In remarks that they made over Davidson's deposition, the Senators too appeared to be on the same page and asked the US Government to take a strong stand on these issues. (Representational Photo)

Washington: With its "unprecedented military build up and predatory economics", China poses the most significant, long-term strategic threat to the United States, top American Senators and commanders told a Senate panel. They made the deposition on Tuesday while seeking a mechanism to address the challenge from the east Asian nation.

“China represents the greatest long-term strategic threat to a Free and Open Indo-Pacific and to the United States,” said US Indo-Pacific Command chief Adm Philips Davidson, while testifying before the Senate's Armed Services Committee during a Congressional hearing.

“Through fear and economic pressure, Beijing is working to expand its form of Communist-Socialist ideology in order to bend, break, and replace the existing rules-based international order,” he alleged.

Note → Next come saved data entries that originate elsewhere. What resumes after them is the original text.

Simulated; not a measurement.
{"formula": "AgBiP2Se6", "space_group": "R-3", "property": "the gap and the moments in a hybrid functional", "method": {"name": "a hybrid functional, starting from the crystal as relaxed in r²SCAN+rVV10", "program": "dft", "settings": {"hybrid": "B3LYP"}, "run_in": "B3LYP", "as_run": ["The DFT code calculated the crystal as relaxed in r²SCAN+rVV10, with no atom moved, in B3LYP, which has 20% exact exchange at every range, with parameters fitted to molecules."], "in_general": "Bands and any moments are made self-consistent in the hybrid from the ground state's magnetic order, with atoms held and without spin–orbit coupling. The less a crystal screens, the more exact exchange it needs. In our tests against 125 nonmagnetic solids' measured gaps, HSE06 was mostly nearer where PBE0 gave under 5 eV, which averaged 0.5 too wide. PBE0 was nearer above. Beyond 6.5 eV both fell short. The DFT code gives the levels and the moments, and our own scripts find the band edges among them.", "caveats": ["Spin–orbit coupling, which is left out, may narrow this gap. In our tests on 266 insulators with bismuth, pooled over methods from PBE and r²SCAN to hybrids and G₀W₀, it took 0.45 eV off the gap in the median, and up to 1.7."]}, "notes": ["The DFT code calculated the crystal as relaxed in r²SCAN+rVV10, with no atom moved, in B3LYP, which has 20% exact exchange at every range, with parameters fitted to molecules."], "structure": {"cell": {"a": 6.665, "c": 40.044}, "sites": [["Ag", "6c", 0, 0, 0.0932], ["Bi", "6c", 0, 0, 0.4125], ["P", "6c", 0, 0, 0.2223], ["P", "6c", 0, 0, 0.2789], ["Se", "18f", 0.0009, 0.3746, 0.6274], ["Se", "18f", 0.0113, 0.6475, 0.8716]], "relaxed_in": "r²SCAN+rVV10", "starting_structure": "a measured one from the Crystallography Open Database"}, "values": {"band_gap_by_B3LYP_in_eV": 2.39}, "notes_on_the_results": {"notes": ["Band gap (B3LYP): 2.39 eV, indirect, from a point near k = (0.03, 0.13, 0) to Γ. At their nearest, the two edges' k-points lie 0.17 Å⁻¹ apart. The least direct gap is 2.41 eV, at Γ. Spin–orbit coupling, which is left out, may narrow this gap. In our tests on 266 insulators with bismuth, pooled over methods from PBE and r²SCAN to hybrids and G₀W₀, it took 0.45 eV off the gap in the median, and up to 1.7. r²SCAN+rVV10's own gap is 1.64 eV, and its least direct gap is 1.67 eV. Here k is in the reciprocal axes of the conventional cell."]}, "run_times": {"this_calculation": ["B3LYP single point with band energies (20 atoms, 25 k-points, bands at 6 k-points): 49 s on 16 vCPUs (AMD EPYC)."]}}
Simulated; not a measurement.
{"formula": "La5Bi4Sb", "space_group": "I4/m", "property": "optical response and colour of a metal", "method": {"name": "r²SCAN+rVV10", "program": "dft", "known_error": "In our tests on 21 metals, its reflectance near 633 nm missed the measured one by 4 percentage points in the median, but by 19 to 28 in copper, TiN and AuAl₂, and in an earlier test by 38 in VN."}, "notes": ["The spectrum is that of independent particles, without local fields or spin–orbit coupling. The free electrons' damping isn't calculated, but taken as 0.1 eV. The transitions between bands are smeared by 0.1 eV, and their lifetimes, which would smooth peaks and dips, are left out.", "A reflectance is a flat surface's at normal incidence, and the colour is that of its mirror reflection in daylight. They and ε are means over polarisations. The film is free-standing and has that mean ε, and the sunlight is AM1.5G. The sphere is far smaller than the wavelength, and a value for a range is a mean over photon energy. The dip is the lowest clear local minimum from 390 to 750 nm, and its place is only rough.", "r²SCAN+rVV10 misplaces the f levels of La, so the transitions from or to them are unreliable."], "caution": "Some of these results are doubtful; see the notes after them.", "structure": {"cell": {"a": 10.445, "c": 6.606}, "sites": [["La", "2a", 0, 0, 0], ["La", "8h", 0.2026, 0.4008, 0], ["Bi", "8h", 0.0992, 0.6998, 0], ["Sb", "2b", 0, 0, 0.5]], "relaxed_in": "r²SCAN+rVV10", "starting_structure": "a calculated one from the Alexandria database"}, "values": {"unscreened_plasma_energy_of_free_electrons_eV": null, "polarisation_of_plasmon_and_onset": "none, as they are those of the mean ε", "lowest_plasmon_eV": null, "interband_onset_eV": null, "reflectance_percent": {"450 nm": 39, "550 nm": 38, "633 nm": 36, "650 nm": 36}, "permittivity_at_633_nm": {"ε1": 9.9, "ε2": 9.5}, "dip_in_reflectance": {"wavelength_nm": 660, "reflectance_percent": 36}, "interband_ε2": {"0.5 eV": 5.1, "0.75 eV": 12, "1 eV": 12, "1.25 eV": 13, "1.5 eV": 12, "2 eV": 9.6, "3 eV": 11, "5 eV": 10}, "colour_CIELAB": {"L*": 68, "a*": -1, "b*": -1, "C*": 1}, "sunlight_absorbed_by_an_opaque_piece_percent": 60, "daylight_through_a_10_nm_film_percent": 36, "width_of_hyperbolic_range_eV": 0.0, "absorption_of_a_small_sphere_in_water_um2_per_um3": {"400 to 700 nm": 11, "700 to 1350 nm": 4.7}, "mean_interband_ε2_from_800_to_2500_nm": 11}, "ground_state": {"method": "r²SCAN+rVV10", "program": "dft", "energy_above_hull_meV_per_atom": 1, "magnetic_order": "none"}, "notes_on_the_results": {"notes": ["In this method it is a semimetal, whose few free carriers depend on how the Fermi level is smeared. Their plasma energy comes out about 1.1 eV, which is too rough to count as a value, and the plasmon gets none either.", "Up to 8 eV, the mean ε₂ of the transitions between bands has local peaks of 13 at 1.3 eV, 14 at 3.4 eV and 12 at 4.7 eV. It is already over 1 at 0.3 eV, the lowest energy that is looked at, so no onset is given.", "The absorption of a small sphere of it in water has no strong, clear peak between 0.5 and 5 eV, but rises to 49 μm² per μm³ by 5 eV. The sphere's plasmon needs ε₁ near −3.5 and a small ε₂.", "The remaining notes are on the crystal's structure and ground state.", "Spin–orbit coupling takes the ground state's density of states at the Fermi level from 0.07 to 0.16 per eV per atom."]}, "run_times": {"this_property": ["r²SCAN+rVV10 single point with independent-particle optics (10 atoms, 180 k-points, 90-point k-mesh for the optics, 222 bands, k·p interpolation between the k-points): 2.2 min on 4 vCPUs (AMD EPYC)."]}}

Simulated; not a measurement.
{"formula": "FrRb3I4", "space_group": "Cmmm", "property": "Bader charges", "method": {"name": "r²SCAN+rVV10, with Bader's analysis of the density", "program": "our DFT code", "known_error": "In our tests on over 100 crystals, our DFT code's and VASP's mean charges of an element differed by 0.01 e in the median, and by about 0.3 e at most, in perchlorates, where our DFT code's match a calculation with all the electrons."}, "notes": ["A Bader charge is not an oxidation state: in a salt it's usually smaller, and in an alloy it also counts how the atoms share the space.", "Our own script averages the atoms' charges, and gives any maximum of the density on a bond between two like atoms of a non-metal or metalloid to those atoms.", "The values leave out spin–orbit coupling.", "The remaining notes are on the crystal's structure and ground state.", "Nearly all the compounds of Fr from which the hull is built are copies of like elements' compounds, so a missing competing phase is likelier than usual.", "The gap of a halide in r²SCAN+rVV10 is typically 25 to 35% too narrow, by our tests.", "With spin–orbit coupling a gap in r²SCAN+rVV10 is usually too narrow, so it needn't be nearer the real one than the gap without."], "structure": {"cell": {"a": 10.558, "b": 14.886, "c": 5.246}, "sites": [["Fr", "2a", 0, 0, 0], ["Rb", "2b", 0.5, 0, 0], ["Rb", "4f", 0.25, 0.25, 0.5], ["I", "4h", 0.2643, 0, 0.5], ["I", "4i", 0, 0.257, 0]], "relaxed_in": "r²SCAN+rVV10", "starting_structure": "a guess, made by putting other elements into another crystal's structure, with its cell estimated from like compounds, by learned potentials and a fit to DFT's volumes"}, "values": {"mean_charges_e": {"Fr": 0.81, "Rb": 0.83, "I": -0.82}, "mean_basin_volumes_Å3": {"Fr": 46.2, "Rb": 31.5, "I": 64.5}}, "ground_state": {"method": "r²SCAN+rVV10", "program": "our DFT code", "energy_above_hull_meV_per_atom": 21, "magnetic_order": "none"}, "notes_on_the_results": {"notes": ["The basins leave out 3% of the cell, where the density is under 0.001 electrons per bohr³."]}, "run_times": {"this_property": ["Our DFT code, r²SCAN+rVV10 single point with Bader charges (8 atoms, 96 k-points): 28 s on 4 vCPUs (AMD EPYC)."]}}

“In its place, Beijing seeks to create a new international order led by China and with Chinese characteristics -- an outcome that displaces the stability and peace of the Indo-Pacific that has endured for over 70 years,” he told the Senators.

In remarks that they made over Davidson's deposition, the Senators too appeared to be on the same page and asked the US Government to take a strong stand on these issues.

“China presents the most significant, long-term strategic threat that this country has faced in many, many years. China's Belt and Road Initiative has left several countries, notably Sri Lanka and Malaysia, severely indebted to China,” said Senator Jack Reed, Ranking Member of the Senate Armed Services Committee.

Beijing, he alleged, often targets corrupt local governments that personally profit from inflated loans that leave their state treasuries bankrupt and beholden to Chinese President Xi Jinping's administration.

“It is an economic initiative with significant national security implications for the United States. Countering Chinese aggression globally requires to rely on our partners and allies to a greater degree in the decades to come,” he said.

Davidson told the Senators that the US is working to help ASEAN in this discussion about code of conduct negotiations with China.

“China has essentially delivered a draft that dictates to those ASEAN nations when and where and who they would sail with in the South China Sea," he said.

"Helping them protect the international freedom of the seas and airspace that have been long established in maritime law that the United States and others have fought for over the centuries is quite important,” he added.

Senator Tim Kaine said China may seem friendly up front, they may have assets and resources to offer up front, but the terms are overly debt-burdening and nations like Sri Lanka and others have started to appear strained.

“Malaysia has canceled projects and basically has criticised China's way of dealing with them as sort of a new form of colonialism,” he said.

Admiral Davidson said China is challenging and threatening the rules-based international order.

“It's not a regional thing for China. It's a global approach. Anywhere that they can make inroads on that international order, they will take it. They have been moving quite rapidly,” he said.

China maneuvers in the information space in a way that undermines everything US does, factually, informationally, everywhere, he told the Senators.

“When we all used to read newspapers every Sunday, used to get up and used to have the Parade magazine as a Sunday insert. Throughout the region there is a China daily insert, which is Chinese propaganda appearing in newspapers over more than half the population of the globe. It's quite pernicious,” he said.

Senator Dan Sullivan noted that standing next to the then President Barack Obama in the Rose Garden in 2015, Xi Jinping said China does not intend to pursue militarisation of the South China Sea.

That was a quote from the president of China next to the president of the United States, he said. “Just a few months ago in January, China's major state-run newspaper, The People's Daily stated that as China's military size and quality improves so does its control of the South China Sea. China is able to send more naval vessels as a response and can take steps like militarizing the island,” he said.

Xi Jinping didn't keep his words when he made that statement in the Rose Garden next to President Obama. Davidson agreed.

“In the most liberal interpretation of militarizing those islands, China in April 2018 populated those islands with anti-ship cruise missiles, with surface to air missiles and electronic jammers,” he said.

“Now they have the weapons, they've got sufficient military cadre and they've stepped up their operations both in the maritime and with bomber sorties and fighter sorties in a way that makes it clear that those islands are to support them militarily,” he added.